Refined Low-Energy Supernova Constraints on Lepton Flavor Violating Axions

TL;DR

This paper refines constraints on lepton-flavor-violating axions using low-energy supernovae, considering multiple production channels and calculating energy transfer and loss, resulting in the most stringent bounds for certain ALP masses.

Contribution

It introduces new calculations of semi-Compton scattering for LFV-ALPs and refines supernova constraints by including detailed energy transfer and loss mechanisms.

Findings

LESNe provide the most stringent constraints for ALP masses above ~110 MeV.

Semi-Compton scattering is significant in the intermediate-mass range.

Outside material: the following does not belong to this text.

HSE03 predicts that an ordered MgS0.5Se0.5(11-20) slab (space group R-3m) (9.4 Å slab) has a computed band gap of 1.76 eV.

GGA-PBE gives a CdZnSeTe(11-20) slab (space group P3m1) (6.5 Å slab) an ionization potential (IP) of 5.58 eV.

GGA-PBEsol gives the point defect Al_{Zn} in Zr2PtZn (space group P4mm) (Al doping level: 25%) a cell length a of 3.323 angstrom, a unit-cell parameter c of 6.609 angstrom, a ⟨d_NN⟩ (dopant site, 9-fold coordination) of 2.802 angstrom and a relative variation of the volume per atom of 0.734 %.

PW91 predicts that a slab model of the (110) surface of RhAl (rhodium aluminide) (around 8 angstroms thick, outermost aluminum swapped out for iron) has a magnetic moment of 0.96 Bohr magnetons per atom.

Refined bounds strengthen previous supernova limits on LFV axions.

Abstract

The supernova (SN) core, characterized by its extreme temperature and density, serves as a unique laboratory for new-physics searches. Low-energy supernovae (LESNe) provide particularly powerful probes, as their low explosion energies place stringent limits on any additional energy deposition in the mantle by new particles. We present refined LESN constraints on lepton-flavor-violating (LFV) axions and axion-like particles (ALPs) with electron-muon couplings. We consider four production channels in the SN: muon decay, lepton bremsstrahlung, electron-muon coalescence, and semi-Compton scattering, the last of which is investigated here for the first time in the context of LFV-ALPs. We find that muon decay dominates in the low-mass regime, electron-muon coalescence in the high-mass regime, and semi-Compton scattering in the intermediate-mass range. To derive accurate limits, we compute both the energy transfer from the SN core to the mantle and the energy loss due to ALP production in the mantle, which can be substantial for both large and small couplings -- the latter case, to our knowledge, not previously noted in the literature. We find that LESNe provide the most stringent constraints on the parameter space for ALP masses above $\sim 110$ MeV. These refined results strengthen previous SN bounds and highlight the exceptional sensitivity of LESNe to LFV new physics.